== What the task requires ==
Provide again, from the entries below, every line from the one containing "4) with AbA" through the one containing "(P21/c) ZrO2 with", exactly as written, and no other line.

== Information shown ==
=== Section Start ===
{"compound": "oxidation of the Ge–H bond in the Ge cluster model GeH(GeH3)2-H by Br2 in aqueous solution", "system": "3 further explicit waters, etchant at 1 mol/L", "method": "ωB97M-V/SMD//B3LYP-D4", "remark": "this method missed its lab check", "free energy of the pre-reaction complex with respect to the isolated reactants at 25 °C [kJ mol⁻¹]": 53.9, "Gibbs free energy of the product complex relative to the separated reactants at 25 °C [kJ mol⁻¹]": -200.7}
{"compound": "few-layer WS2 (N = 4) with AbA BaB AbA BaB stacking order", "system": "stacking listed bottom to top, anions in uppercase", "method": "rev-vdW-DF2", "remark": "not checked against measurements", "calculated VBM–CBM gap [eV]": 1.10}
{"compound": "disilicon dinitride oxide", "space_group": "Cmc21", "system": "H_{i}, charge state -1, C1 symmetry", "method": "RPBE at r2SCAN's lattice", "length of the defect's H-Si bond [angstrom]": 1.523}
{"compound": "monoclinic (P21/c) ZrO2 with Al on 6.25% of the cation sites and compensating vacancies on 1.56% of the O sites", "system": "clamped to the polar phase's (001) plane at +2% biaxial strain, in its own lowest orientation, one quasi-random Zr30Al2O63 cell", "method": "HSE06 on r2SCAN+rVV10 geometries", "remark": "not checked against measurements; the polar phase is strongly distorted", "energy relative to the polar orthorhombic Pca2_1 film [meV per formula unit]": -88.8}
=== Section End ===
=== Section Start ===
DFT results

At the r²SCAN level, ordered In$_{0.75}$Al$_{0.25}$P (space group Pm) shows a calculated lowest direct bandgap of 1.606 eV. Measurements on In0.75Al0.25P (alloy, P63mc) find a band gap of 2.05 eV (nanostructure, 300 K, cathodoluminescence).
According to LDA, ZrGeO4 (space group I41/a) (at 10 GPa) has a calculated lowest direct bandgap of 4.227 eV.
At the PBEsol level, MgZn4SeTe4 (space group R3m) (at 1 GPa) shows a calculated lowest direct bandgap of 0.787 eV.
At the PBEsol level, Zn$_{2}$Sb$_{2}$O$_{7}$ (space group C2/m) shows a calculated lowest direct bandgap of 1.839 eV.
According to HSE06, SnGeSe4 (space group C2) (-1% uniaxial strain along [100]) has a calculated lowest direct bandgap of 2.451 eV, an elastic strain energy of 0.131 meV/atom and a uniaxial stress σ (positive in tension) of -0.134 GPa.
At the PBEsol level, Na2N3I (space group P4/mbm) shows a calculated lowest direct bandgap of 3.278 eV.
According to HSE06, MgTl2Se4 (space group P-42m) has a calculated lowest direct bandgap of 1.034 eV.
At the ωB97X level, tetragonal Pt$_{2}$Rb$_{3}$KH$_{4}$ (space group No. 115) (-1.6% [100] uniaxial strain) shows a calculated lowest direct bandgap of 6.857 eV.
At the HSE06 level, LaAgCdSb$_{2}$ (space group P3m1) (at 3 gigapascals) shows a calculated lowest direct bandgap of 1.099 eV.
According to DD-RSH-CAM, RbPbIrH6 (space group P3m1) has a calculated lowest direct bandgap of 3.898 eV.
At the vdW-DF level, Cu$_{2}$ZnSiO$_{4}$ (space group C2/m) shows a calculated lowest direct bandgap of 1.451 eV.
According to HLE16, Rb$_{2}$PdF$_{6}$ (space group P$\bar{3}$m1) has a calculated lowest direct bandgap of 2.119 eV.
=== Section End ===
=== Section Start ===
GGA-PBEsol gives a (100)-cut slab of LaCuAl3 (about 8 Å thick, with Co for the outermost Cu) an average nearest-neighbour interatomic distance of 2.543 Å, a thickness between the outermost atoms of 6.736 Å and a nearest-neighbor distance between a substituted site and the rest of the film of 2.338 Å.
=== Section End ===
== Solution to the problem ==
{"compound": "few-layer WS2 (N = 4) with AbA BaB AbA BaB stacking order", "system": "stacking listed bottom to top, anions in uppercase", "method": "rev-vdW-DF2", "remark": "not checked against measurements", "calculated VBM–CBM gap [eV]": 1.10}
{"compound": "disilicon dinitride oxide", "space_group": "Cmc21", "system": "H_{i}, charge state -1, C1 symmetry", "method": "RPBE at r2SCAN's lattice", "length of the defect's H-Si bond [angstrom]": 1.523}
{"compound": "monoclinic (P21/c) ZrO2 with Al on 6.25% of the cation sites and compensating vacancies on 1.56% of the O sites", "system": "clamped to the polar phase's (001) plane at +2% biaxial strain, in its own lowest orientation, one quasi-random Zr30Al2O63 cell", "method": "HSE06 on r2SCAN+rVV10 geometries", "remark": "not checked against measurements; the polar phase is strongly distorted", "energy relative to the polar orthorhombic Pca2_1 film [meV per formula unit]": -88.8}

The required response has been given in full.